REQUIRED WORK -
Your task is to repeat exactly the lines below between the line holding "RbTlSe2, I-42d, GGA-PBE, atomic" and the line holding "Hf2BTe MAX phase, -, r²SCAN+rVV10, net", inclusive, and only those.

RECORDS SHOWN -

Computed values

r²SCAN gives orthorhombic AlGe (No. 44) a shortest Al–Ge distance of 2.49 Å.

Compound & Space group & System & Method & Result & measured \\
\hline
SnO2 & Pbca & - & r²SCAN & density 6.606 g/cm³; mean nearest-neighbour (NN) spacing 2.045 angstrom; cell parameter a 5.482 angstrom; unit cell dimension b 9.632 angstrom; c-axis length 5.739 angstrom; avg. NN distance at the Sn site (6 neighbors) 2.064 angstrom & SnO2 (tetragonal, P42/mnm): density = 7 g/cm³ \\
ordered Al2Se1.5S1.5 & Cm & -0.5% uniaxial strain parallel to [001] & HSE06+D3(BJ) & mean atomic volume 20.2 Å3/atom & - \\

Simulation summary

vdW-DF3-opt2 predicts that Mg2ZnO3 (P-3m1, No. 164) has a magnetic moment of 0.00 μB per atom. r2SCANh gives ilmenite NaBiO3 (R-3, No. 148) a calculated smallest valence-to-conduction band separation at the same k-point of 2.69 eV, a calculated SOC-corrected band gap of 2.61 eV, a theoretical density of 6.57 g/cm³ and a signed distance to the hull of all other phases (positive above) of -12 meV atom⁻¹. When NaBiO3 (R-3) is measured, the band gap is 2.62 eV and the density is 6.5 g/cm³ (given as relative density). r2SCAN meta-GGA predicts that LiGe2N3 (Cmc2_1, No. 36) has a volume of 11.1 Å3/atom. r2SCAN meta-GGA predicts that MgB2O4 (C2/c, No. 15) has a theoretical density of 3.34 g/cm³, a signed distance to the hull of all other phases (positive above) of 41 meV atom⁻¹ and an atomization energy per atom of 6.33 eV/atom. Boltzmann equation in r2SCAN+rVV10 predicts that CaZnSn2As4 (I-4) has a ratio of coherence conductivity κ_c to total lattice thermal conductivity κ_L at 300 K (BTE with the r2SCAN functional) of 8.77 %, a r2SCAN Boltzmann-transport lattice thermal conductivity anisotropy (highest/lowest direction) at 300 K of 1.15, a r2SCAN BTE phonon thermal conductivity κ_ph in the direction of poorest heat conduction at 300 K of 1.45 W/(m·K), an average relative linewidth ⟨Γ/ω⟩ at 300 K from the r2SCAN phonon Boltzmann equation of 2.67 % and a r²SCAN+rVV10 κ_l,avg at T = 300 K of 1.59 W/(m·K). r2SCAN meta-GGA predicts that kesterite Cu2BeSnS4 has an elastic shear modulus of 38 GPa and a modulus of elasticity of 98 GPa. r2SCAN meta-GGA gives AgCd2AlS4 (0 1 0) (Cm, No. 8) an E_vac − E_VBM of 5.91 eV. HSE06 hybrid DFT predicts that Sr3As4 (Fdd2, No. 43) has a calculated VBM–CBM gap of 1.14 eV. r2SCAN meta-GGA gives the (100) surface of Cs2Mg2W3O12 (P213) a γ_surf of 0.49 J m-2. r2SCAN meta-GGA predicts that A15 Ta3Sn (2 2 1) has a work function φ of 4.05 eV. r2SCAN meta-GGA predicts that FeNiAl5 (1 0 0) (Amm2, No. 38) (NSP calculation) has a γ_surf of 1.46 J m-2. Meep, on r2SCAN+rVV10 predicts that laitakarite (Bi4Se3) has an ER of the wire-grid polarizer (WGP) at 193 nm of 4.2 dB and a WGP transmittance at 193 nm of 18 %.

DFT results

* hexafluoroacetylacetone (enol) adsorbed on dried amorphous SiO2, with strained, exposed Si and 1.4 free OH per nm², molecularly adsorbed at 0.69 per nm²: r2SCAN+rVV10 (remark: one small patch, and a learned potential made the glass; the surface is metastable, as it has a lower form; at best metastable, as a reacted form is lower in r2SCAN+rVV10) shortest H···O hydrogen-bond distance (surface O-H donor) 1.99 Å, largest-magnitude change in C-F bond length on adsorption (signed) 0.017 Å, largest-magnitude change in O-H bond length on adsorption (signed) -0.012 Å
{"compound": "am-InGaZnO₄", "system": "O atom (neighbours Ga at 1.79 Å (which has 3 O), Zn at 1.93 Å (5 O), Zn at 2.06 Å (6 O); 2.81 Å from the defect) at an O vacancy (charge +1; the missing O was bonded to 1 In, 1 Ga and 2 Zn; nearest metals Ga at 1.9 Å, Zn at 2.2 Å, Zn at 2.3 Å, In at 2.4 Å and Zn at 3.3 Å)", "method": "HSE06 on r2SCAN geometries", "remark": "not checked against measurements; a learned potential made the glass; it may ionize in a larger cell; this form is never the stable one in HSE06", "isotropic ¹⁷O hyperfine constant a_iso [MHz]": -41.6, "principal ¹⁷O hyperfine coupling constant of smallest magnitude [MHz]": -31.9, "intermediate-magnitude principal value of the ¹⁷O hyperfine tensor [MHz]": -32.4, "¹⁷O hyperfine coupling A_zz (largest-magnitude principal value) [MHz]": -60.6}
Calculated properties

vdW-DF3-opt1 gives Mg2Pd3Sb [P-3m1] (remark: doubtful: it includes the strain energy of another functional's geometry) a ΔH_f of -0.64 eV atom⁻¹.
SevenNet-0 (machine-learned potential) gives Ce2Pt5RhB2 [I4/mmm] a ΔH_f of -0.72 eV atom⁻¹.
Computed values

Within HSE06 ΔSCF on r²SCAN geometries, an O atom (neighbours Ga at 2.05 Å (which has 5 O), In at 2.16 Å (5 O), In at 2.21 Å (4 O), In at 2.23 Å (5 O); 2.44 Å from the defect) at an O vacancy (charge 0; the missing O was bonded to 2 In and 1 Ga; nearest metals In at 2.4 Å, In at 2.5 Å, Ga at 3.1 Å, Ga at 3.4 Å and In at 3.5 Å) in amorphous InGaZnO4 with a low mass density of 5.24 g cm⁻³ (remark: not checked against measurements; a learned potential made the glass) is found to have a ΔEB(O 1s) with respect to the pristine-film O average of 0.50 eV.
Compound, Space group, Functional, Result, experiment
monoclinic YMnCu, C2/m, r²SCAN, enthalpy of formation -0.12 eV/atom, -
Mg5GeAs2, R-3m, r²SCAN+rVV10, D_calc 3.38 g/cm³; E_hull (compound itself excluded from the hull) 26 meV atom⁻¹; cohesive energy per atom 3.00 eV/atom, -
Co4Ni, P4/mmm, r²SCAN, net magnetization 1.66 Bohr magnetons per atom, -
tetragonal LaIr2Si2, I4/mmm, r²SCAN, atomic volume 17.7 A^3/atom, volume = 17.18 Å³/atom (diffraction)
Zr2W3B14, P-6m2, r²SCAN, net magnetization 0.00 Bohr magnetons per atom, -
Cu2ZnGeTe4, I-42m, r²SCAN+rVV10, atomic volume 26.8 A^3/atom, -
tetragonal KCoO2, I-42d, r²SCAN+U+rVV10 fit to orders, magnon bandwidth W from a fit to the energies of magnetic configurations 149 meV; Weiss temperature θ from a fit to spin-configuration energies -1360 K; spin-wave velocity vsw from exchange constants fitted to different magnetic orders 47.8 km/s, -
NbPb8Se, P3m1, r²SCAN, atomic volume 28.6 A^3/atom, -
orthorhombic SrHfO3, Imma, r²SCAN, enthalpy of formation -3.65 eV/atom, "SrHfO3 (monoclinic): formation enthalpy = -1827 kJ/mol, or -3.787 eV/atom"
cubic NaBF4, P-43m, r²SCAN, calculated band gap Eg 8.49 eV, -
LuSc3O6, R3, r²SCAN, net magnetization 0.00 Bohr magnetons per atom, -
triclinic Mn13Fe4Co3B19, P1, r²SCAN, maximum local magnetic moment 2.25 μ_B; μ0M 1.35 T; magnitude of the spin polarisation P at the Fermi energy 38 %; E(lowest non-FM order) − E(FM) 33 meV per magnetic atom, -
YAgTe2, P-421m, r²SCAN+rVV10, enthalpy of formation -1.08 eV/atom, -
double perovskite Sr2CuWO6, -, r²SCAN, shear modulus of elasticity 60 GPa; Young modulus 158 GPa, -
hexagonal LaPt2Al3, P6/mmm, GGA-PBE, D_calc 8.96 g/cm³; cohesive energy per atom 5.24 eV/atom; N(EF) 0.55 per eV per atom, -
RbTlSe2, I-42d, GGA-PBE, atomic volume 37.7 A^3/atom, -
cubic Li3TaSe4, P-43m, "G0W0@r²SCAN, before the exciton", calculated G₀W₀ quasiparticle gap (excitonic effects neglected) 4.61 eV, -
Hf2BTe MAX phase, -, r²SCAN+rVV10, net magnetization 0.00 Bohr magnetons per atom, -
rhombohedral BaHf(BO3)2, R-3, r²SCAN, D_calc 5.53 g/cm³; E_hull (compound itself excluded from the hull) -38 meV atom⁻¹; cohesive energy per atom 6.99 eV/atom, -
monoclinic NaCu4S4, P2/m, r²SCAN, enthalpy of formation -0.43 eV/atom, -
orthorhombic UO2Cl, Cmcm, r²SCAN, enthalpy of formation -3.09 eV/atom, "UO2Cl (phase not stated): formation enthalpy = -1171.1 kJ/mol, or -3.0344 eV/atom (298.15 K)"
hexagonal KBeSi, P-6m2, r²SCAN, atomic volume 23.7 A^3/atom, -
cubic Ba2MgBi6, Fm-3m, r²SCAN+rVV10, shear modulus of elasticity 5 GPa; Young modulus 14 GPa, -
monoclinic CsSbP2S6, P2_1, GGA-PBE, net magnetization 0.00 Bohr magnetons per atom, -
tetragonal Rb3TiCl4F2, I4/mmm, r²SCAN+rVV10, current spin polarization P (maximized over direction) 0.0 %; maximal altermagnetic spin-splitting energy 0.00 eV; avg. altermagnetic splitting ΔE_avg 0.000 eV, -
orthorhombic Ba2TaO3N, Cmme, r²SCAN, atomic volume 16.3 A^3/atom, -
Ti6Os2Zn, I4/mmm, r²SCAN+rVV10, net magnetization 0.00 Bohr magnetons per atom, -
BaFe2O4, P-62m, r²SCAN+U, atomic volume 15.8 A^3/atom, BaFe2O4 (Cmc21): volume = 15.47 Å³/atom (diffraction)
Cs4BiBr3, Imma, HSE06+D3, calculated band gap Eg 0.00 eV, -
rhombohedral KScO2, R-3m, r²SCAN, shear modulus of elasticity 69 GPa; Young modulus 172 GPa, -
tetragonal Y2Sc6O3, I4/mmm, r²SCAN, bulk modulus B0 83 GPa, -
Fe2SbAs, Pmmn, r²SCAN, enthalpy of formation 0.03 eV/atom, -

TASK RESULT -
RbTlSe2, I-42d, GGA-PBE, atomic volume 37.7 A^3/atom, -
cubic Li3TaSe4, P-43m, "G0W0@r²SCAN, before the exciton", calculated G₀W₀ quasiparticle gap (excitonic effects neglected) 4.61 eV, -
Hf2BTe MAX phase, -, r²SCAN+rVV10, net magnetization 0.00 Bohr magnetons per atom, -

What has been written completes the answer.